B'Tselem knows of 26 residents of the village who have been detained, some of them on suspicion of throwing stones and organizing the demonstrations. As of 26 August, 14 are still being held. Indictments have been filed against some of the detainees, most of them for stone throwing and damaging the Barrier.
Two of the detainees, Adib Abu Rahma and Muhammad Khatib, are heads of the Bil'in Popular Committee. They were arrested after two 16-year-old minors told interrogators that members of the Bil'in Popular Committee organize the weekly demonstrations held in the village. Indictments were filed against Abu Rahma and Khatib for incitement and soliciting young people in the village to throw stones, among other charges.
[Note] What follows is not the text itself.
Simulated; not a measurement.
{"formula": "AgBO2", "space_group": "Cc", "property": "point defect", "of": {"defect": "Sr on Ag's site"}, "method": {"name": "r²SCAN supercell at one k-point, searched from several starting structures in PBEsol, corrected for its size, and set against HSE06's band edges", "program": "VASP 6.6.1, with our DFT code for the band edges and the permittivity, and pydefect 0.10.1 for the correction", "known_error": "Twenty donors' levels were 0.15 eV from measured ones on average, but the seven deeper than 0.1 eV were 0.4 off and the worst 1.4; formation energies were 0.5 eV off for Schottky and Frenkel pairs, nearly all in halides, and a like calculation of neutral oxygen vacancies was 0.8 eV off."}, "notes": ["Charges from +1 to −1 were calculated, in a supercell of 72 atoms whose images lie 10.4 Å apart. There, at one mean-value k-point, away from Γ, VASP relaxed ten defect structures with PBEsol, and then, with r²SCAN, the best at each charge that the defect held. A relaxation stops, often at its first step in the second functional, once it is predicted to gain under 4 meV more in the first or 8 meV in the second, and that gain is counted. One that runs out of steps may have up to 50 meV left. The size correction (after Kumagai and Oba) uses a static permittivity of 4.4 to 7.5 by axis.", "Only the nearest neighbours are listed, so longer bonds may be left out.", "The remaining notes are on the crystal's structure and ground state.", "r²SCAN puts Cu's and Ag's filled d levels too high, so such a compound's gap is typically 0.8 to 1.5 eV too narrow, and can close."], "caution": "Some of these results are doubtful; see the notes after them.", "values": {"stable_charges": null, "transition_levels": null, "formation_energy_with_fermi_level_at_valence_band_top_eV": null, "formation_energy_with_fermi_level_in_mid_gap_eV": null}, "structure": {"cell": {"a": 4.263, "b": 12.31, "c": 4.413, "beta": 99.51}, "sites": [["Ag", "4a", 0, 0.2405, 0], ["B", "4a", 0.1445, 0.0493, 0.6115], ["O", "4a", 0.0832, 0.0366, 0.2938], ["O", "4a", 0.2612, 0.1445, 0.7315]], "relaxed_in": "r²SCAN", "starting_structure": "a calculated one from the Open Quantum Materials Database"}, "ground_state": {"method": "r²SCAN", "program": "our DFT code", "energy_above_hull_meV_per_atom": 63, "magnetic_order": "none"}, "notes_on_the_results": {"notes": ["The band edges are HSE06's, by our DFT code, 2.8 eV apart. Aligned by the mean electrostatic potential, HSE06's valence-band top lies 0.68 eV below r²SCAN's, and its conduction-band bottom 0.42 eV above r²SCAN's, whose gap is 1.68 eV with the supercell's settings. Unless it is said below, a deep level stays put while those edges move, so its depth changes by that edge's shift.", "The defect's levels aren't settled, since at a charge of 0 and −1 the whole cell rearranged. Started from the same rearrangement, the perfect supercell gains nothing that matters in PBEsol, so the rearrangement is the defect's own, and reaches too far for this cell.", "The study goes on without counting those runs of the defect, so none of the numbers below is settled. That leaves no calculated state at a charge of 0 and −1, though one there may be stable. It may lie far lower, so any formation energy below may be far too high, and any charge beyond those that were calculated is a guess. As the Fermi level rises through the gap, the defect's charge goes from +1 to 0. (+1/0) isn't settled: at a charge of 0, a state that holds its electron may be missing. It isn't known whether the defect can turn negative.", "At a charge of +1, it has 6 O at 2.41 to 2.77 Å, where Ag had 2 O at 2.11 Å, and lies 0.5 Å off the site, and one O atom has moved 1.1 Å towards the defect's site.", "Formation energy, not settled: 2.47 eV with the Fermi level in mid-gap (1.09 eV at the valence-band top and 3.61 eV or less at the conduction-band bottom), with chemical potentials, counted from the elements at 0 K, of −7.49 eV for Sr and −0.06 eV for Ag, in equilibrium with solid Ag₃B₅O₉ from the Materials Project, solid Ag₃BO₃ from the Materials Project, solid Ag₃O from the Materials Project and solid SrAgB₇O₁₂ from the Materials Project. By these energies the crystal can't form from O₂ at 1000 K and 1 bar (−1.10 eV for O), so, of the growths that its competing phases allow, the one that needs the least of that gas is taken, whether or not it is the best. These energies put the crystal 63 meV per atom above its competing phases of other formulas, so it is taken as level with them, which narrows the chemical potentials' range or fixes them.", "At a charge of 0 and −1 at least one starting structure didn't settle, or rearranged the whole cell, and is left out. Not every starting structure settled in the search for a distortion that traps an electron at a charge of +1, so a lower state at a charge of 0 may have been missed.", "These further numbers aren't settled. States at a charge of 0 and −1 aren't counted, since the whole cell rearranged. If they are counted, then by r²SCAN's own states, at +1, 0 and −1, (+1/−1) lies 1.21 eV above the valence-band top, the metastable (+1/0) lies 0.97 eV below the conduction-band bottom and the uncounted state at a charge of 0 misses being stable by 0.59 eV. The formation energy in mid-gap is then 2.13 eV, under the conditions of growth that favour the defect most.", "The remaining notes are on the crystal's structure and ground state.", "Another structure of this formula, one from the Materials Project in space group Pbcn, lies 63 meV per atom below the crystal."]}, "run_times": {"this_property": ["Our DFT code, r²SCAN single point (8 atoms, 80 k-points): 17 s on 4 vCPUs (AMD EPYC 7R43).", "Our DFT code, HSE06 single point (8 atoms, 80 k-points): 35 s on 16 vCPUs (AMD EPYC).", "Our DFT code, r²SCAN single point with band energies (8 atoms, 240 k-points, bands at 4 k-points): 17 s on 4 vCPUs (AMD EPYC).", "Our DFT code, r²SCAN DFPT Γ-point phonons, permittivity and Born charges with their ground state (8 atoms, 135 k-points, further k-points of its own for the field's response): 34 s on 16 vCPUs (AMD EPYC).", "pydefect, finite-size charge corrections, 17 runs: 2 to 3 s each on 4 vCPUs, summing to 40 s.", "Its runs, timed or not, include those on the perfect crystal, and any on an element, but not those behind its hull of competing phases."]}}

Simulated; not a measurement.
{"formula": "Sc4FePt3", "space_group": "P4/mmm", "property": "relaxed structure and formation energy", "method": {"name": "r²SCAN", "program": "our DFT code", "known_error": "On magnetic metals in our tests, it missed measured formation enthalpies by 0.08 eV per atom and volumes by 2% on average. Its competing phases and elements may have used any of our builds. Put on one zero, their energies agreed within 0.13 meV per atom in nine of ten, but about one magnetic run in fifty ended in another state."}, "notes": ["A learned potential took the relaxation's first steps, and DFT finished it. No distortion of lower symmetry was looked for, except any that an order of spins or orbitals brings, so the crystal may be unstable against one.", "The values with spin–orbit coupling rest on a further run, with no atom moved and the spins started along c. All the others leave it out. In our tests on six compounds, our DFT code and VASP differed by 0.01 eV per atom on average in the coupling's effect on the formation energy.", "The hull is built from a list of measured and predicted phases of these elements, in the same method. Most of those were relaxed by a learned potential and then loosely by DFT, which in a few left the potential's cell as it was.", "In our tests the cohesive energies of 22 transition metals missed by 0.4 eV per atom on average, and a compound carries its elements' errors in proportion.", "The states at the Fermi level are averaged over about 0.1 eV.", "A label such as Sc1 counts that element's sites, in the structure's order.", "The formation energy is relative to hcp Sc (ferromagnetic in r²SCAN, unlike the real metal; the moments lower that metal by about 40 meV per Sc atom), ferromagnetic bcc Fe and fcc Pt.", "Our list of phases has no other structure of this formula, so none was compared.", "r²SCAN puts the magnetic metals Cr, Fe and Co too low in energy beside many of their compounds, so one that has been made can seem unstable, most of all where that element is among its competing phases. In our tests, the formation energies of CoSb, Co₂P, Zr₂Co, HfCo₂, FeGe, FeSi and Cr₃Si lay about 0.1 to 0.2 eV per atom above measured ones, but those of Pt's alloys with Cr or Fe (CrPt₃, FePt, FePt₃ and Fe₃Pt) lay about as far below.", "r²SCAN can give a metal moments that are too large, or that the real one lacks, and can choose the wrong order."], "structure": {"cell": {"a": 3.292, "c": 12.83}, "sites": [["Sc", "2g", 0, 0, 0.1213], ["Sc", "2g", 0, 0, 0.3734], ["Fe", "1c", 0.5, 0.5, 0], ["Pt", "1d", 0.5, 0.5, 0.5], ["Pt", "2h", 0.5, 0.5, 0.2514]], "relaxed_in": "r²SCAN", "before_relaxation": {"source": "a guess, made by putting other elements into a known structure and scaling its cell", "space_group": "P4/mmm", "cell": {"a": 3.221, "c": 13.156}, "sites": [["Sc", "2g", 0, 0, 0.1175], ["Sc", "2g", 0, 0, 0.3715], ["Fe", "1c", 0.5, 0.5, 0], ["Pt", "1d", 0.5, 0.5, 0.5], ["Pt", "2h", 0.5, 0.5, 0.247]]}}, "values": {"formation_energy_eV_per_atom": -0.975, "energy_above_hull_meV_per_atom": 78, "cohesive_energy_eV_per_atom": 5.7, "band_gap_eV": 0.0, "states_at_fermi_level_per_eV_per_atom": 0.68, "unenhanced_sommerfeld_coefficient_mJ_per_K2_per_mol_of_atoms": 1.61, "density_g_per_cm3": 9.8, "volume_Å3_per_atom": 17.38, "magnetic_order": "ferromagnetic", "kind_of_order_is_decided_in_this_method": true, "net_moment_μB_per_formula_unit": 1.3, "formation_energy_with_spin_orbit_eV_per_atom": -0.957, "band_gap_with_spin_orbit_eV": 0.0, "states_at_fermi_level_with_spin_orbit_per_eV_per_atom": 0.7, "dimensions_of_bonding": 3, "is_polar": false, "nearest_neighbours_Å": {"Sc–Fe": 2.8, "Sc–Pt": 2.81}, "neighbours": {"Sc1": "4 Fe at 2.80 Å, 4 Pt at 2.86 Å and 6 Sc (1 at 3.11, 1 at 3.23 and 4 at 3.29 Å)", "Sc2": "8 Pt (4 at 2.81 and 4 at 2.84 Å) and 6 Sc (1 at 3.23, 1 at 3.25 and 4 at 3.29 Å)", "Fe": "8 Sc at 2.80 Å, 2 Pt at 3.23 Å and 4 Fe at 3.29 Å", "Pt1": "8 Sc at 2.84 Å and 6 Pt (2 at 3.19 and 4 at 3.29 Å)", "Pt2": "8 Sc (4 at 2.81 and 4 at 2.86 Å), 5 Pt (1 at 3.19 and 4 at 3.29 Å) and 1 Fe at 3.23 Å"}, "lowest_mixture_of_other_formulas": [{"formula": "Sc3Pt2", "space_group": "P-3m1", "share_of_atoms": 0.462, "formation_energy_eV_per_atom": -1.157, "structure_is_from": "OQMD"}, {"formula": "ScPt", "space_group": "Cmcm", "share_of_atoms": 0.38, "formation_energy_eV_per_atom": -1.32, "structure_is_from": "OQMD"}, {"formula": "Sc6Fe23", "space_group": "Fm-3m", "share_of_atoms": 0.158, "formation_energy_eV_per_atom": -0.105, "structure_is_by_analogy": true}], "energy_above_that_mixture_meV_per_atom": 78}, "notes_on_the_results": {"notes": ["The ScPt in the mixture lies 15 meV per atom below a measured form, which is in space group Pm-3m (COD 1523662)."]}, "run_times": {"relaxation_and_ground_state": ["The learned potential PET-OMat, first guess at the structure, which DFT may not use (8 atoms): 12 s on 4 vCPUs (AMD EPYC).", "Our DFT code, r²SCAN single point, 12 runs: from 11 s (8 atoms, 256 k-points, light settings) to 42 s (8 atoms, 676 k-points, spin-polarised) on 4 vCPUs (AMD EPYC), summing to 4.3 min.", "Our DFT code, r²SCAN single point, 7 runs (spin-polarised): from 14 s (8 atoms, 968 k-points) to 76 s (32 atoms, 242 k-points) on 16 vCPUs (AMD EPYC), summing to 4.4 min.", "Our DFT code, r²SCAN relaxation, 5 runs (spin-polarised): from 11 s (8 atoms, 256 k-points, 6 steps) to 4.5 min (32 atoms, 242 k-points, 9 steps) on 16 vCPUs (AMD EPYC), summing to 6.0 min.", "Our DFT code, r²SCAN relaxation (8 atoms, 256 k-points, 6 steps): 21 s on 4 vCPUs (AMD EPYC).", "Our DFT code, r²SCAN single point, 2 runs (16 atoms, 128 k-points, spin-polarised, light settings): 21 to 63 s each on 16 vCPUs (AMD EPYC).", "Our DFT code, r²SCAN single point, 2 runs (16 atoms, spin-polarised, light settings): 37 s (100 k-points) and 62 s (98 k-points) on 4 vCPUs (AMD EPYC).", "Our DFT code, r²SCAN single point with band energies (8 atoms, 968 k-points, bands at 169 k-points, spin-polarised): 21 s on 16 vCPUs (AMD EPYC).", "Our DFT code, r²SCAN single point with density of states (8 atoms, 243 k-points, 1,944-point k-mesh for the density of states, spin-polarised): 15 s on 16 vCPUs (AMD EPYC).", "Our DFT code, r²SCAN+SOC single point with density of states (8 atoms, 243 k-points, 1,944-point k-mesh for the density of states): 44 s on 16 vCPUs (AMD EPYC).", "Together these used 3.9 vCPU-hours."]}}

The indictments did not contain evidence against Abu Rahma and Khatib and alleged they had committed the offenses based solely on their membership in the Committee.
At a court hearing, the judge ordered that Abu Rahma be released. However, the state appealed and the judge of the appeals court accepted its arguments, ordering that Abu Rahma remain in detention until the end of the proceedings. Only afterwards was the indictment against him amended and the count on solicitation, the more serious charge, deleted.
Muhammad Khatib was charged, among others, with throwing stones. This charge was refuted when his attorneys proved that on the day the photo on which the prosecution bases its case was taken, Khatib was abroad.
The indictment further alleges that members of the Bil'in Popular Committee give demonstrators "T-shirts and pieces of iron for deflecting the tear-gas canisters that the IDF fires to disperse the demonstrations." These "pieces of iron" are tin shields that the demonstrators have begun to carry to protect themselves from the tear-gas canisters that soldiers fire against them in violation of the Open-Fire Regulations. They have done this since a resident of the village, Bassem (Phil) Abu Rahma, was killed by a canister that a soldier fired at him during a demonstration in April. As the videos of the incident and B'Tselem's investigation show, Abu Rahma was not throwing stones or endangering soldiers in any way.
The military court judge released Khatib, noting that there was no precedent for holding a person charged with incitement in detention until the end of the court proceedings. The judge further stated in his decision that Khatib's attorney had submitted evidence indicating that members of the Popular Committee "are acting to reduce the violence arising from the processions." However, he imposed unprecedented restrictions on Khatib's release, including restraining him from being ten kilometers from Bil'in on Fridays, during the time that the demonstrations are taking place in the village.
More than two years ago, the Israeli High Court of Justice ruled that the route of the Separation Barrier built on Bil'in land was illegal, finding that it was set to enable expansion of the Modi'in Ilit settlement. The High Court rejected the state's contention that the route was set for security purposes and ordered it to propose an alternative route. In December 2008, the High Court rejected the amended proposed route, as it did not meet the criteria specified in the Court's decision. The judges ordered the state to pay court expenses to the petitioners. The third route also did not meet some of the criteria, and the village objected to the requisition orders issued pursuant to the proposed route. The state has not yet filed a response to the objection, and the Barrier has not yet been moved.
The recent wave of detentions raises grave concern that the army intends to suppress any kind of protest against the Barrier's route in Bil'in. It appears that to the army, any kind of protest against building the Barrier along the route that has been ruled illegal, even if nonviolent and non-threatening to security forces, is illegal and warrants arrest.